EXTRACT PROVIDED =>
Spectacular Uluru, My Journey to Discovering the Heartbeat of Australia’s Red Center

We all fall into the trap of never exploring our own country. Whether it’s life or work, time just gets away from us. It happens, and we are all guilty of it. I was born and raised in Hawaii. I don’t surf (gasp, I know), and I can’t remember seeing an active volcano when I lived there; bucket list. But I have hiked into the crater of Haleakala, the summit on the island of Maui and camped there. Twice. That’s a story for another time. What I’m trying to say is this: if you haven’t travelled out to visit Uluru and Kata Tjuta, don’t put it off. With an easy flight to pop in for a quick four-night adventure, it’s worth it. Here we go.


Uluru, the Red Centre, the land of the Aboriginal Anangu people.

I had the privilege of visiting Uluru, the renowned Red Centre of Australia, and it was truly a remarkable experience. We were a multi-generational family of eight, with our sights set on exploring the mysteries and enchantment out west; we were not disappointed.

To start, we had the perfect April weather—extra cool and crisp nights and perfectly warm and dry temperatures in the day for adventuring. We packed in as many activities as possible while leaving some downtime to relax.


Outback Cycling Uluru

The journey around Uluru from the start of the cycling track is about 14 or 15 km round trip. The bikes are well maintained and adjusted to each person—Tag-a-long bikes for the little kids, and regular cruisers for the rest of us. We started our bike ride in the morning with the sun rising behind Uluru, making it glow. I have seen photos of that massive red rock, but somehow it is completely different from what I imagined. There’s a vibe it gives off, like it has a secret. The rock formation juts straight up out of the ground and is smoother than I thought it would be. We were out early, to beat the crowds. The kids squealed in delight, seeing the rock up close, and I nervously watched as my 76-year-old father took selfies and videos on his phone while riding his own bike cruiser over bumpy tracks. Naughty.

TASK STATEMENT =>
Do these three statements agree with the account of the trip to Uluru? Reply yes or no to each, and quote exactly the words that decide it.
1. The writer camped in the crater of Haleakala on two occasions.
2. The family group was made up of six people.
3. The bike ride began in the morning.

DATASET =>
Simulation summary

| crystal | symmetry | system | method | remark | result |
|---|---|---|---|---|---|
| zinc blende Si0.5Ge0.5 | - | v_Si, ordered-alloy cell, N↑ − N↓ equivalent to 3 μB with defect charge -1 and 2 μB with defect charge -2 | DD-r2SCAN | the spin is unsure | mass-weighted displacement ΔQ between the charge states (-1/-2) 3.18 amu^½ Å; largest displacement of an atom between the charge states (-1/-2) 0.15 Å |
| the aqueous cleavage of the Si-N bond of Si(OH)3-NHSiH3 (a cluster model of silicon nitride) by OH⁻ with N(CH3)4⁺ | - | 3 further explicit waters, etchant at 1 mol/L, its parts already together, associative path | PBE0-D3(BJ)/SMD//B3LYP-D4 | this method missed its lab check; in ωB97M-V/SMD it lies below a neighboring minimum, so is no barrier from that side | Gibbs energy of the third transition state relative to the separated reactants (Si-N breaks and H transfer, 25 °C) 29.4 kJ/mol |
| bare Mo(110) | - | MoCl5 adsorbed on a full inhibitor layer of butanal (bound by butanal → C4H7O* + ½ H2; 5.9 per nm²), less one molecule per cell,, 1.54 nm² cell, gas at 10 Pa | transition-state theory on rev-vdW-DF2//r2SCAN+rVV10 | not checked against measurements; each molecule is taken to wait as the bound ion; the adsorbed precursor is ionized, so this holds only at about one per cell; with estimated vibrations | log10 of the equilibrium fractional coverage by the intact molecule, ignoring reactions (400 °C) -3.4 |
| Cl substituting for Ti at the (131) twin boundary in C54 TiSi2 | - | 1.37 solute atoms per nm², with a the shortest axis and c the longest | LAK + Landauer transport | the same calculation in r2SCAN missed its lab check on pure metals' clean boundaries; may not be converged | specific resistance added to the clean boundary's 0.040 fΩ m²; specific resistance 1.95 fΩ m²; mean electron reflection probability 55.0 %; Landauer conductance per area 0.2825 ×10¹⁵ S/m² |
| amorphous mixed oxide of indium, gallium and zinc in the atomic proportions 1:1:2 | - | O atom (bonded to 1 In and 3 Zn; 3.29 Å from the defect) at an O vacancy holding one H (charge -1; as H on metal; the missing O was bonded to 1 In, 1 Ga and 2 Zn; nearest metals Zn at 2.1 Å, In at 2.3 Å, Zn at 2.3 Å, Ga at 2.5 Å and Ga at 3.4 Å) | DFT-r2SCAN | not checked against measurements; a learned potential made the glass; metals trap two of the electrons, and in HSE06 such forms are almost never as stable as charge +1; includes a lasting rearrangement of the glass; without the cell's charged background, about 0.2 eV higher per unit of positive charge; with the core hole its sign may differ | initial-state O 1s binding-energy shift (relative to its element's mean in the defect-free film) 0.28 eV; initial-state O 1s binding-energy shift (relative to the same atom without the defect) 0.13 eV |
| GaN(0001) after 7.6 HF per nm² adsorb on a surface having three Ga–OH and one Ga–H2O per four top-layer Ga atoms | - | A = 1.05 nm² per surface cell | rev-vdW-DF2//r2SCAN+rVV10 | a rebuilt layer, which a real surface needn't reach; the polar slab has an unscreened field; the starting surface has a lower form | shift of the vacuum level from the unmodified surface (against the potential deep in the slab) 0.82 eV |
| bare TiN(100) | - | ordered monolayer of the thiol C10H5F17S (R-SH → RS* + ½ H2, R = 1H,1H,2H,2H-perfluorodecyl), 3.2 molecules per nm², 2 per cell | optB88-vdW on rev-vdW-DF2 geometries | this kind of calculation missed its lab check; such changes were mostly too negative; noisy by about 0.05 eV | change in work function on coating 1.58 eV |
| ordered Hf0.5Zr0.5O2 | Pc, no. 7 | (O_i–W_Hf) defect complex, ordered alloy, lowest-energy configuration for each charge state | DFT-HSE06 | not checked against measurements | change in formation energy at a hydrostatic volume change of -1.5% (charge +2, Fermi level at the valence band top) 43 meV; change in formation energy at a hydrostatic volume change of +1.5% (charge +2, Fermi level at the valence band top) -71 meV; change in formation energy at -2% biaxial strain in the (001) plane (charge +2, Fermi level at the valence band top) -88 meV; change in formation energy at +2% biaxial strain in the (001) plane (charge +2, Fermi level at the valence band top) -32 meV; change in formation energy at -1% strain under uniaxial stress along [100] (charge +2, Fermi level at the valence band top) 61 meV; change in formation energy at +1% strain under uniaxial stress along [100] (charge +2, Fermi level at the valence band top) -67 meV |
| α-AlF3(01-12), five-coordinated site | - | reaction Al* + F* + SiH4(g) → AlH* + SiH3F(g) at a top Al atom (originally bonded to 5 F), A = 1.92 nm² per surface cell | HSE06-D3(BJ)//r2SCAN+rVV10 | not checked against measurements; a state may be metastable | reaction energy of the ligand's uptake 1.10 eV |
| vacuum-separated HfO2 (100) slab containing 6 cation planes and constructed from the non-centrosymmetric orthorhombic structure (space group Pca2_1) | - | polar axis c, 1×2 cell, bare, doped with 1 La for Hf and 1 interstitial H per 51 Å² cell, dopants in the outermost cation layer | one-shot HSE06 on r2SCAN+rVV10 orbitals and geometries | not checked against measurements; the doped film is only metastable; the k-mesh can miss a band edge | ionisation energy (face near the dopants) 7.33 eV; ionisation energy (far face) 8.45 eV; electron affinity (face near the dopants) 1.78 eV; electron affinity (far face) 2.90 eV; computed band gap (counting any surface states) 5.54 eV |
| amorphous HfO2 with 6.7 OH per nm² | - | reaction O-[C3H9Si]* + Hf(NMe2)4 → O-Hf(NMe2)3* + [C3H9Si]NMe2 (Hf(NMe2)4 = tetrakis(dimethylamido)hafnium) at a full inhibitor layer of chlorotrimethylsilane (bound by SiMe3Cl + H* → SiC3H9* + HCl; 2.5 per nm²), 1.19 nm² cell | ωB97M-V//r2SCAN+rVV10 | not checked against measurements; an unconfirmed saddle; one patch of a glass that a learned potential made; other bonds change too | transition-state energy (relative to the separated reactants) 0.62 eV; activation barrier (from the adsorbed state) 1.68 eV |
| polar orthorhombic (Pca21) HfO2 with Al on 12.5% of the cation sites and compensating vacancies on 3.12% of the O sites, with the dopants filling adjacent cation planes in turn, normal to the polar phase's b axis | - | stress-free, Hf28Al4O62 cell, uniform polarization reversal with oxygen crossing the cation planes, through Pbcm | DFT-r2SCAN | not checked against measurements; includes an atom's hop to another site | switching barrier 201.4 meV per formula unit; energy of the reversed state relative to the start, with the dopants left in place 0.8 meV per formula unit; spontaneous polarization (half the charge switched along c) 74.8 μC/cm² |
| wurtzite GaN with In on 33.3% of the cation sites | - | (0001) film at -1% biaxial strain, one quasi-random Ga32In16N48 cell | DFT (LDA) | the same calculation in r2SCAN+rVV10 missed its lab check | optical permittivity perpendicular to c 6.45; optical permittivity along c 6.74 |
| isolated neutral Cl–Ti atom pair | - | spin-polarized (unrestricted), lowest state found | scalar-relativistic PBE0 | unlike r2SCAN's | net number of unpaired spins (1.1 Å apart) 3; net number of unpaired spins (1.8 Å apart) 1 |
| amorphous TiO2 with 4.1 OH/nm² | - | reaction [C2H5O]* + MoO2Cl2 → Cl* + [C2H5O]MoO2Cl at a full inhibitor layer of ethanol (bound by EtOH + OH* → C2H5O* + H2O; 4.1 per nm²), slab cell with a surface area of 1.46 nm² | rev-vdW-DF2//r2SCAN+rVV10 | not checked against measurements; in the adsorbed product the ligand only bridges to the surface; one patch of a glass that a learned potential made | reaction energy (from the separated reactants to the adsorbed products) -0.78 eV |
| β-CSi | - | Zr_Si, neutral defects at 1e20 cm⁻³ | PBEsol (partly with r2SCAN force constants) + T-matrix and Boltzmann transport | the same calculation in r2SCAN missed its lab check; from a small supercell, whose images affect the defect strongly | mean phonon-defect scattering rate (2 THz) 1.0 ns⁻¹; mean phonon-defect scattering rate (3 THz) 11 ns⁻¹; mean phonon-defect scattering rate (4 THz) 220 ns⁻¹; mean phonon-defect scattering rate (6 THz) 130 ns⁻¹; mean phonon-defect scattering rate (8 THz) 98 ns⁻¹; mean phonon-defect scattering rate (12 THz) 65 ns⁻¹ |
| short-circuited metal-insulator-metal stack (metal: Cr(111), insulator: wurtzite Al0.75Sc0.25N(0001)) | - | thickness 8 cation layers, zigzag-chain ordering of the minority cation, bcc-Cr strained to the film's in-plane lattice, single domain, abrupt interfaces | r2SCAN+rVV10 | not checked against measurements; the electrode is strained by up to 7.1%; an electrode reconstructed; sensitive to spin | electric displacement field in the film's middle 116.5 μC/cm² |
| N adatom layer on the (111) face of platinum | - | lateral cell area: 1.29 nm² | rev-vdW-DF2 | - | work function (5.4 per nm²) 6.13 eV; mean Bader charge per adsorbate (5.4 per nm²) -0.59 e; work function (7.0 per nm²) 6.27 eV; mean Bader charge per adsorbate (7.0 per nm²) -0.57 e; work function (9.3 per nm²) 6.49 eV; mean Bader charge per adsorbate (9.3 per nm²) -0.56 e |
| bare W(110) | - | ordered monolayer of the thiol C8H18S (R-SH → RS* + ½ H2, R = octyl), 4.04 molecules per nm², 2 per cell | rev-vdW-DF2 | not checked against measurements | reaction energy per molecule (from the uncoated surface and the gas, negative if favourable) -2.99 eV; reaction energy per area (from the uncoated surface and the gas, negative if favourable) -12.1 eV/nm²; work function of the uncoated surface 5.07 eV |
| methylated amorphous SiO2 (a model of SiOCH), with 2.8 Si-CH3 and 1.4 OH per nm² | - | reaction Mo(MeCp)(CO)2(NO) → Mo(MeCp)(CO)(NO)* + CO (Mo(MeCp)(CO)2(NO) = dicarbonyl(methylcyclopentadienyl)(nitrosyl)molybdenum), 1.45 nm² cell | HSE06-D3(BJ)//r2SCAN+rVV10 | r2SCAN+rVV10 missed its lab check on barriers; from a constrained structure, not a true saddle; one patch of a glass that a learned potential made; the slab may have a lower form | activation barrier (from the adsorbed state) 1.83 eV; transition-state energy (relative to the separated reactants) 0.91 eV |
| isolated neutral Sr–I atom pair | - | lowest electronic state found, relative to the separated-atom limit | scalar-relativistic CCSD(T) | not checked against measurements | interaction energy (1.5 Å apart) 46.26 eV; interaction energy (1.6 Å apart) 33.00 eV; interaction energy (1.8 Å apart) 16.24 eV; interaction energy (2 Å apart) 6.883 eV; interaction energy (2.2 Å apart) 1.759 eV; interaction energy (2.4 Å apart) -0.958 eV |
| β-Si3N4 | P63/m | Ge on Si's site next to a vacancy of Si, charge -1, spin 1/2, about C1 symmetry, nucleus: N with 2 Si at 1.63 Å, 3.17 Å from the atom with the most spin | r2SCAN on HSE06 geometries | - | quadrupole coupling eQVzz/h of ¹⁴N 0.76 MHz; net spin on the atom (in its Voronoi cell) 0.049 electrons |
| C on Se's site in free-standing monolayer 1T-HfSe2 | - | - | rev-vdW-DF2 | depends on the cell's size; a carrier spreads over the cell; such values missed their lab check | transition level above valence band (0/-2) 0.34 eV; transition level below conduction band (0/-2) 0.23 eV; transition level relative to the vacuum level (0/-2) -5.35 eV |
| P63mc phase of ZnO incorporating 2.6×10²¹ F atoms per cm³ in place of 6.25% of its O atoms | - | regularly spaced neutral dopants, constrained to the pristine r2SCAN cell, no SO coupling | DFT-r2SCAN | not checked against measurements | number of free electrons per dopant 1 |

WRITTEN RESPONSE =>
1. Yes: "I have hiked into the crater of Haleakala, the summit on the island of Maui and camped there. Twice."
2. No: "We were a multi-generational family of eight"
3. Yes: "We started our bike ride in the morning"